## Task brief
Please restate, word for word, the lines below that begin at the one with "When tetragonal Ga₂At₃" and end at the one with "We ran HSE06". Leave out all other lines.

[[ Provided data open ]]

DFT results

Compound  Symmetry  Case  Method  Computed band gap [eV]  measured
AlHf4B2Te  P-6m2  in the Hf4AlC2Te lattice  r²SCAN  0.0  -
PtVGe  P21/m  biaxially strained by +4.5% in the (100) plane  HSE06  0.0  -
Ca3AlGaAs4  C2  -  MGGAC  1.8  -
HfV3P2  I4mm  +1.5% biaxial strain in the (110) plane  r²SCAN+SOC  0.0  -
fcc elemental silver  -  biaxially strained by -1.5% in the (111) plane  HSEsol  0.0  unstrained Ag (Fm-3m): band gap 0 eV (a metal, no gap)
SnSiGe2  P3m1  (0001) plane strained biaxially by +3%, remaining dimensions unchanged  HSE06  0.0  -
Cd2Mg4TeSe5  P1  -1% axial strain in the [001] direction  TPSSh  2.6  -
HfSe2Cl2  P-1  -  HISS+SOC  2.7  -
Zn2Pb3Se5  C2/m  -  HSE06  0.6  -
ScInCu2O4  C2/m  in the Cu2InAlO4 lattice  GW (G₀W₀@HSE06)  3.3  -
MgZn3S2Se2  Cmm2  -  HSE06  2.9  -
Na3NbSe4  I-43m  -  HSE06  2.1  -
Ir9Cd2Mg  Imm2  -  HSE12  0.0  -
RuCdF6  R-3  -  LDA  0.0  -
AuAg2Ti  I4/mmm  -  HSEsol  0.0  -
SnGeO4  I-4m2  biaxially strained by -0.8% in the (001) plane  HSE06  3.2  -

DFT results

We ran r2SCAN on rhombohedral BaNiCu₂ (R3m, rhombohedral) and found that its volume is 20.5 Å³/atom.
We ran PBEsol on BaAu2SiTe3Se (P1) (+0.8% uniaxial strain along [100]) and found that its energy relative to the unstrained cell is 0.148 meV/atom and its uniaxial stress, positive in tension is 0.203 GPa.
When orthorhombic Al₃AsSb₂ (Imm2, orthorhombic) is calculated with r2SCAN, the energy of formation is -0.36 eV/atom.
We ran revTPSS on rhombohedral ScNaTe₂ (R3m, rhombohedral) and found that its calculated smallest direct gap is 1.382 eV.
When tetragonal ordered Ba₀.₅Ca₁.₅La (P4/mmm, tetragonal) is calculated with optB88-vdW, the volume is 40.4 Å³/atom.
We ran PBEsol on BaLuTe2 (P4/mmm) (remark: without LO-TO splitting) and found that its top optical phonon is 176 cm-1.
When orthorhombic SrAl₂TeSe₃ (Aem2, orthorhombic) is calculated with r2SCAN, the mean electron mass is 0.44 m_e.
When orthorhombic GaAlTeS₂ (Cmc2₁, orthorhombic) is calculated with rSCAN (remark: doubtful: it includes the strain energy of another functional's geometry), the energy of mixing from GaAlS3 and GaAlTe3 in the Cmc21 structure is 64.69 meV/atom.
When orthorhombic CdPb₃Te₄ (Pmm2, orthorhombic) (on the lattice of CdHg3Te4) is calculated with r2SCAN, the density of states within about 0.2 eV of the Fermi level is 0.321 states/eV per atom.
We ran PET-OMat-S (machine-learned potential) on monoclinic Ba₂N₂Cl (C2/c, monoclinic) and found that its shear modulus (Hill average) is 19.79 GPa, its Young's modulus (Hill average) is 49.65 GPa, its Poisson's ratio (Hill average) is 0.255, its longitudinal speed of sound in a polycrystal is 3.627 km/s, its transverse speed of sound in a polycrystal is 2.081 km/s and its elastic Debye temperature is 236.7 K.
When tetragonal Ga₂At₃ (I4₁/amd, tetragonal) (+1.5% biaxial strain in the (110) plane) is calculated with r2SCAN, the lattice constant a is 6.693 Å, the lattice constant c is 17.18 Å, the density is 6.645 g/cm³, the mean distance to the nearest neighbour is 3.372 Å, the shortest distance from At to its first shell of neighbours is 3.347 Å and the strain normal to the (110) plane is -1.417 %.
We ran HSE06 on orthorhombic ordered Al₀.₅Ga₀.₅N (Pmc2₁, orthorhombic) and found that its calculated smallest direct gap is 4.387 eV.
When tetragonal Zr₂PdSb₃ (P4̄m2, tetragonal) (-1.5% biaxial strain in the (001) plane) is calculated with PET-OMat-S (machine-learned potential), the lowest optical phonon at the zone centre (negative if imaginary) is 73.38 cm⁻¹.
We ran PBEsol on tetragonal Ni₂B (I4/mcm, tetragonal) (+1.2% uniaxial strain along [001]) and found that its volume is 8.5 Å³/atom. When unstrained Ni2B (I4/mcm) is measured, the volume is 8.82 Å³/atom (diffraction).
When monoclinic Na₂SiN₂ (C2/m, monoclinic) (on the lattice of Na2CN2) is calculated with r2SCAN, the mean distance to the nearest neighbour is 1.814 Å and the mean distance from the Si site to its 2 nearest neighbours is 1.569 Å.
When monoclinic Ca₃AlGa₂Si₂NbO₁₄ (C2, monoclinic) is calculated with r2SCAN, the static permittivity is 20.2.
First-principles data

- MnGaSi (space group I4/mmm): r²SCAN density ρ 6.00 g/cc, formation energy ΔE_cp relative to the most competing phases 65 meV atom⁻¹, atomization energy per atom 3.74 eV per atom, electronic DOS g(E_F) 0.29 per eV per atom
- Rb2NiSe3 (space group C2/m): r²SCAN net magnetic moment μ 0.0 μB/atom
- Cr4Si3 (space group I222, #23): r²SCAN cell volume per atom 13 A^3/atom
- PdCu2GeO5 (space group P2/m, #10): r²SCAN density ρ 6.72 g/cc, formation energy ΔE_cp relative to the most competing phases 121 meV atom⁻¹, atomization energy per atom 4.30 eV per atom, electronic DOS g(E_F) 0.19 per eV per atom
- FeGeF7 (space group Imma, #74): r2SCAN+U+rVV10 calculated bandgap energy 3.6 eV
- Cr4TiB10 (space group P-6m2, #187): r²SCAN site magnetic moment (max.) 0.62 μB, μ_0M 0.00 T, magnitude of the spin polarisation P at the Fermi energy 0.00 %, lowest energy among non-FM spin configurations, referenced to FM -6 meV per magnetic atom
- AuSbF2 (space group C2, #5): r2SCAN+rVV10 density ρ 8.41 g/cc, formation energy ΔE_cp relative to the most competing phases 33 meV atom⁻¹, atomization energy per atom 3.74 eV per atom, electronic DOS g(E_F) 0.10 per eV per atom
- B2O2S (space group P21): r2SCAN+rVV10 cell volume per atom 15 A^3/atom
- BiScSe3 (space group R3m): r2SCAN+rVV10 density ρ 6.17 g/cc, formation energy ΔE_cp relative to the most competing phases 42 meV atom⁻¹, atomization energy per atom 4.14 eV per atom
- SrVO3 (space group P63/mmc), double counting: following, bands: r2scan, kelvin: 600: r2SCAN+DMFT at 600 K spectral weight on magnetic ions normalised to the total at the poorer edge of the DMFT energy gap, assigned 0 if there is no gap or a broad band sets it 0.00 %
- KCu2Cl4F (space group P4/mmm): r²SCAN cell volume per atom 20 A^3/atom
- AlGe5Bi2 (space group P1, #1): r2SCAN+rVV10 E_form 0.1 eV per atom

{"compound": "Cd5MgSe3Te3", "space_group": "P3m1, #156", "method": "PBEsol", "remark": "doubtful: the gap is so narrow that the bands may be inverted", "CBM effective mass [m_e]": 0.06}
{"compound": "TaNbPd", "space_group": "P4/nmm", "method": "LDA", "E_f [eV/atom]": -0.27}
{"compound": "Cs3FO4S", "space_group": "P-43m, #215", "method": "PBEsol", "mean clamped-ion dielectric constant": 2.470, "long-wavelength refractive index n_∞ averaged over polarisation directions": 1.572, "double refraction (n_e − n_o)": 0.000}
{"compound": "Al2RuTi3", "space_group": "P4/mmm, #123", "method": "HSE06", "remark": "without LO-TO splitting", "ω_max(Γ) [1/cm]": 313}
{"compound": "AlCu6Mo", "space_group": "P4/mmm, #123", "method": "PBEsol", "E_f [eV/atom]": 0.09}
{"compound": "La2O3Y", "space_group": "P-3m1, #164", "system": "-1.2% biaxial strain in the (0001) plane", "method": "MACE-MPA-0 (machine-learned potential)", "remark": "without LO-TO splitting", "ω_max(Γ) [1/cm]": 347}
{"compound": "HfMnCoGe", "space_group": "F-43m", "method": "PBEsol+DMFT", "largest screened d-shell local moment in the paramagnetic phase [Bohr magnetons]": 0.250, "max. d-shell μ_inst [Bohr magnetons]": 1.810}
{"compound": "2H-MoTe2", "space_group": "P63/mmc", "system": "+1% uniaxial strain along [11-20]", "method": "HSE06", "calculated energy band gap [eV]": 1.18, "lab value": "unstrained MoTe2 (2H, P63/mmc): band gap = 0.88 eV (300 K, infrared measurement at ambient conditions)"}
DFT results

crystal	space group	system	functional	mean outward NN displacement Δr around the defect [angstrom]	largest atomic shift in the host crystal [angstrom]
MnCoSb6	C2/m	neutral Sb vacancy (site 1 of 4), 32-atom cell	DFT-PBEsol	-0.031	0.402
In<sub>2</sub>Al<sub>5</sub>PAs<sub>6</sub>	#1	neutral As vacancy (site 2 of 6), calculated in a cell of 28 atoms	DFT-PBE	-0.149	0.896
Al<sub>6</sub>PAs<sub>5</sub>	#156	neutral P antisite on the As site (site 4 of 5), calculated in a cell of 36 atoms	DFT (LDA)	-0.060	0.064
TaCo<sub>2</sub>	#166	neutral Co vacancy (site 2 of 2), 24-atom simulation cell, +1% equibiaxial strain parallel to (111)	DFT-PBEsol	-0.069	0.074
Zn4Si3GeN8	P1	neutral N vacancy (site 2 of 8), 32-atom cell	DFT (r2SCAN)	-0.057	0.170
InGa<sub>3</sub>Sb<sub>4</sub>	#115	neutral Sb antisite on the Ga site (site 1 of 2), calculated in a cell of 32 atoms	DFT (r2SCAN)	0.251	0.279
Ta<sub>2</sub>N	#162	neutral N vacancy (site 2 of 2), calculated in a cell of 27 atoms	DFT-PBE	0.001	0.029
InGa<sub>2</sub>As<sub>3</sub>	#156	neutral Ga antisite on the As site (next to 3 Ga and 1 In), calculated in a cell of 24 atoms	DFT-PBE	0.020	0.067
TiS	#194	neutral S vacancy, calculated in a cell of 36 atoms	DFT-PBEsol	0.052	0.054
MgZn2O3	P3m1	neutral O vacancy (site 4 of 6), 36-atom cell	DFT-PBEsol	-0.226	0.316
InAl<sub>2</sub>P<sub>3</sub>	#44	neutral P vacancy (next to 3 Al and 1 In), calculated in a cell of 30 atoms	DFT-PBEsol	-0.202	0.569
NbWMo2S8	P3m1	neutral S vacancy (site 5 of 8), 36-atom cell	PBE+D3(BJ)	0.006	0.091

r2SCAN run on ordered Mg0.625Zn0.375Se2(01-12) surface (R-3, rhombohedral) finished: surface energy σ = 0.34 J m⁻²
r2SCAN run on Cs2Al2OSe3 (P-1), (100) surface finished: surface energy σ = 0.10 J m⁻²
r2SCAN run on AgGaSiS4 (I-4), (101) surface (remark: may be polar) finished: surface energy σ = 0.61 J m⁻²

[[ Provided data closed ]]

## Exercise result
When tetragonal Ga₂At₃ (I4₁/amd, tetragonal) (+1.5% biaxial strain in the (110) plane) is calculated with r2SCAN, the lattice constant a is 6.693 Å, the lattice constant c is 17.18 Å, the density is 6.645 g/cm³, the mean distance to the nearest neighbour is 3.372 Å, the shortest distance from At to its first shell of neighbours is 3.347 Å and the strain normal to the (110) plane is -1.417 %.
We ran HSE06 on orthorhombic ordered Al₀.₅Ga₀.₅N (Pmc2₁, orthorhombic) and found that its calculated smallest direct gap is 4.387 eV.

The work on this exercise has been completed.